(Beginning of Text passage)

Themes from the Month


Deutsche Bank denied it requested the German government’s assistance after receiving a $14bn fine from the US Department of Justice. Investors are concerned its €5.4bn provision is insufficient for its US liabilities.

Commerzbank has suspended dividends and plans to cut 9,400 members of staff. The German bank is under pressure due to negative EU interest rates.

OPEC agreed to cut 700k bbls from production but it said the precise details of member quota cuts would be agreed at its November meeting.

UK Government appears to be facing a dilemma in whether to negotiate for a “hard” or “soft” Brexit.

Daily Mail & General Trust reported 4% revenue growth and lower net debt due to the US dollar.

Capita announced a profits warning due to a weak second half trading. It expects profit to decline £69m to £545m for 2016.

UK Mail has agreed a 440p per share cash offer from Deutsche Post. The Kane family and a number of institutional shareholders have pledged their support.

Sterling moved lower on expectations of a possible further Base Rate cut possibly before 2017. The pound has struggled to stay above $1.30.

Wells Fargo CEO John Stumpf will return $41m in bonuses following US Congressional hearings that detailed evidence of the bank opening fraudulent accounts without client’s consent. California has suspended key business relationships with Wells.

SAB Miller voted in favour of the AB-Inbev buyout at £45 per share.

Forthcoming UK Events

4 October UK Construction PMI
5 October Markit / CIPS UK Services PMI
7 October Halifax House Price Index/ Balance of Trade/ UK Industrial Production
14 October UK Construction Output
18 October UK Core Inflation/ RPI / UK Inflation Rate
19 October UK Unemployment Rate/ UK Average Earnings Rate
20 October UK Retail Sales ex Fuel
21 October UK Public Sector Net Borrowing
26 October UK Mortgage Approvals
27 October UK GDP Growth Rate
28 October Nationwide Housing Prices
31 October UK Mortgage Lending/ BoE Consumer Credit

Performance of World Markets (30/9/2016)

North American Value Change +/-(1M)% +/-(1YR)%
DOW JONES (Close) 18,308.15 -92.73 -0.51 11.14
S&P 500 (Close) 2,168.27 -2.68 -0.12 11.12
NASDAQ (Close) 5,312.00 98.78 1.89 12.83
Europe/UK Value Change +/-(1M)% +/-(1YR)%
UK 100 INDEX (Close) 6,899.33 117.82 1.74 12.64
CAC 40 INDEX (Close) 4,448.26 10.04 0.23 0.01
EUROSTOXX 50 (Close) 3,002.24 -20.89 -0.69 -3.23
Asia/Far East Value Change +/-(1M)% +/-(1YR)%
SHANGHAI COMPOSITE (Close) 3,004.70 -80.79 -2.62 -1.78
NIKKEI-225 (Close) 16,449.84 -437.56 -2.66 -7.26
ASX 200 (Close) 5,435.90 2.90 -2.33 7.63
HANG SENG (Close) 23,297.88 320.27 1.39 8.43

Companies Recommended September 2016

UK Research Date Recommendation Share Price Gain/ Loss*
Carpetright 8 September 2016 BUY 237p -1.3%
Vertu Motors 8 September 2016 BUY 49.75p -5.8%

*excludes dealing costs, taxes, PTM levies.

(End of Text passage)

◆ Directions for this task ◆
Please answer these from the monthly market summary above, numbering your answers the same way.
1. How many members of staff does Commerzbank plan to cut?
2. Which UK event is scheduled for 27 October?
3. What share price is given for Vertu Motors?

(Beginning of The data)

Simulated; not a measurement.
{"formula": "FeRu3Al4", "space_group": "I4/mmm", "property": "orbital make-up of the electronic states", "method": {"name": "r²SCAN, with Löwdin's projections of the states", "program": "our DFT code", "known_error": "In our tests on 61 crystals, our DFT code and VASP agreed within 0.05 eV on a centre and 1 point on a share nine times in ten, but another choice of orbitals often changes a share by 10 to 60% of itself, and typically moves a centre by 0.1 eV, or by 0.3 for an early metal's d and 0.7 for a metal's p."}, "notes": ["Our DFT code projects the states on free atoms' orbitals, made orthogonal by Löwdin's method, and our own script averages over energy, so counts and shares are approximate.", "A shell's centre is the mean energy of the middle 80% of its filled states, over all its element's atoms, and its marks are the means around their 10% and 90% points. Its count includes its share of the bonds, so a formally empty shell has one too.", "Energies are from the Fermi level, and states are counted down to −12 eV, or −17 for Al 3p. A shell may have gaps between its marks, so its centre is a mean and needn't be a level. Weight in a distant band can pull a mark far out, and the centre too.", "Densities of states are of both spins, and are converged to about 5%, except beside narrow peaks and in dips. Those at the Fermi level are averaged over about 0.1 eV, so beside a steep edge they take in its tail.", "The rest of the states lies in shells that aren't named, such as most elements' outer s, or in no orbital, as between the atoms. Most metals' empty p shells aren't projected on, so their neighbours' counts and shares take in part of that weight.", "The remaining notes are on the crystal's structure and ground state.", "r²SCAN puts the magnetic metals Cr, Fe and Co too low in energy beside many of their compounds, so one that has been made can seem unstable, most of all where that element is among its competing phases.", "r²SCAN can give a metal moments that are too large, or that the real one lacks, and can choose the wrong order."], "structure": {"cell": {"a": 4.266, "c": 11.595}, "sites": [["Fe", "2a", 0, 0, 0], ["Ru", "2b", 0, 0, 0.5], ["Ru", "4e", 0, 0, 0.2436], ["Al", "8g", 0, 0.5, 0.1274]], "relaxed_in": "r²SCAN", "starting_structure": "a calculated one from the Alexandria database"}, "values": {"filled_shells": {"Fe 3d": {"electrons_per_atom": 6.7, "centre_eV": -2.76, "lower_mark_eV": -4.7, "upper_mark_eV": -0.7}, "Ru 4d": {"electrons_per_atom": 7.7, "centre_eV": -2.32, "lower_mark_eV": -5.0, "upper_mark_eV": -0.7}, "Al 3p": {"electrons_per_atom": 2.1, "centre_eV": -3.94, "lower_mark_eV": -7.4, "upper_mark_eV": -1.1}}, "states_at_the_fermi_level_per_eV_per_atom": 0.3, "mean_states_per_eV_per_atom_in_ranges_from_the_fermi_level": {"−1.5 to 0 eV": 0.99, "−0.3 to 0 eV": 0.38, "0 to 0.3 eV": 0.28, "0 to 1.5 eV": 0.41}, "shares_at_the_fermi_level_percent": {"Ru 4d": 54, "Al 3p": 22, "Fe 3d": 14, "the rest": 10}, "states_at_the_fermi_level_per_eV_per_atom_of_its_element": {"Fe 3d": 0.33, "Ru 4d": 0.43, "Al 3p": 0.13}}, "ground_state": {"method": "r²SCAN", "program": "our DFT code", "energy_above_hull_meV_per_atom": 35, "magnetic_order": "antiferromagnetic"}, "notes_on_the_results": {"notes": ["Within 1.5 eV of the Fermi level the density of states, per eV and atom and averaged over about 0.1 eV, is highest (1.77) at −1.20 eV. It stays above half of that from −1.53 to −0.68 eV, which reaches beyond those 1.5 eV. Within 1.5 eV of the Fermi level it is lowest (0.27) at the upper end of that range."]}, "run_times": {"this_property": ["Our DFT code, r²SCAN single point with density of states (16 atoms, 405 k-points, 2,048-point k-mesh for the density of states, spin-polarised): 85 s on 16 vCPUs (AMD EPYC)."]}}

(End of The data)
(Beginning of The data)

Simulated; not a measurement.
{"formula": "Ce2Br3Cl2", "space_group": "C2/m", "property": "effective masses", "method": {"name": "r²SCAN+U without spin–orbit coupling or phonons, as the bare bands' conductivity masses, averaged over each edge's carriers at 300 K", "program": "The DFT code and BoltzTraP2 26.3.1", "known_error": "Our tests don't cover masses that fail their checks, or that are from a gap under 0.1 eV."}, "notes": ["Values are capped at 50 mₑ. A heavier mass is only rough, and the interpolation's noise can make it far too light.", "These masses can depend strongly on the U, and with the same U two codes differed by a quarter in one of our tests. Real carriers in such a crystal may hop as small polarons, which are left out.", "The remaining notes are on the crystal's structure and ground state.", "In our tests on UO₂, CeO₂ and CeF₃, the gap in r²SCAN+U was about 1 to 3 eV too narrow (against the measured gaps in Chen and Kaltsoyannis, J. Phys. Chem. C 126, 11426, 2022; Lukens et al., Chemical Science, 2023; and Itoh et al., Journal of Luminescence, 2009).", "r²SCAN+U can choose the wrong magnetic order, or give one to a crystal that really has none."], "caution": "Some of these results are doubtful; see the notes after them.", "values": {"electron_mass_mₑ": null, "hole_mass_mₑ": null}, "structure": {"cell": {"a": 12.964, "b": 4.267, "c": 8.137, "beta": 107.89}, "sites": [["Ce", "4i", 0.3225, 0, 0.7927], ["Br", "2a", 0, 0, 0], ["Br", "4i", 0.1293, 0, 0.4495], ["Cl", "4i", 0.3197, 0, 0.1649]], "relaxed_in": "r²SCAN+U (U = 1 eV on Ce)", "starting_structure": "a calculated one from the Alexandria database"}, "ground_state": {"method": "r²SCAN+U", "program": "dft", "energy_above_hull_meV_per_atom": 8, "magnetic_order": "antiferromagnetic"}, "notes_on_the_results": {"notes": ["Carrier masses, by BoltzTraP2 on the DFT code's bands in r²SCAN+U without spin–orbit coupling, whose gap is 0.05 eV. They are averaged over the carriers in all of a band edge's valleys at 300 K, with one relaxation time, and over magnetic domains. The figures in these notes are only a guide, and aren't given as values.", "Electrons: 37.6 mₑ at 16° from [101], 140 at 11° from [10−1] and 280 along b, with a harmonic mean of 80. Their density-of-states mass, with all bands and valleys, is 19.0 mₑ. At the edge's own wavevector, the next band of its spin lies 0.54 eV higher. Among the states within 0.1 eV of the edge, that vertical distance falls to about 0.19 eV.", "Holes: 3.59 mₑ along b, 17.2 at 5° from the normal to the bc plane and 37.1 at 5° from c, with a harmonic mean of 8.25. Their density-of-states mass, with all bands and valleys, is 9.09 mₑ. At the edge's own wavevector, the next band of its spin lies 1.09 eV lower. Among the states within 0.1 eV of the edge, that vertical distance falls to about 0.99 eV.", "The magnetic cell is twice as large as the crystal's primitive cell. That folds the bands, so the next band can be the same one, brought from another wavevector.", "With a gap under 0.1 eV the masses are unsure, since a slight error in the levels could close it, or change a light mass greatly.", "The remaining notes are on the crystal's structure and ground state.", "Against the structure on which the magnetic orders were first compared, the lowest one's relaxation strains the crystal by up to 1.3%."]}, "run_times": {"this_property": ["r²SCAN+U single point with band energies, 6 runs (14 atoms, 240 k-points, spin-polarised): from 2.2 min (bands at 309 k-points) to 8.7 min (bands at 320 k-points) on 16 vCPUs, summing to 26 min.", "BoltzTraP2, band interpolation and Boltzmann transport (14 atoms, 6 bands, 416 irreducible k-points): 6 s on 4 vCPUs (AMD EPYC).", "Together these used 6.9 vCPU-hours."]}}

(End of The data)

◆ Result of this task ◆
1. 9,400
2. UK GDP Growth Rate
3. 49.75p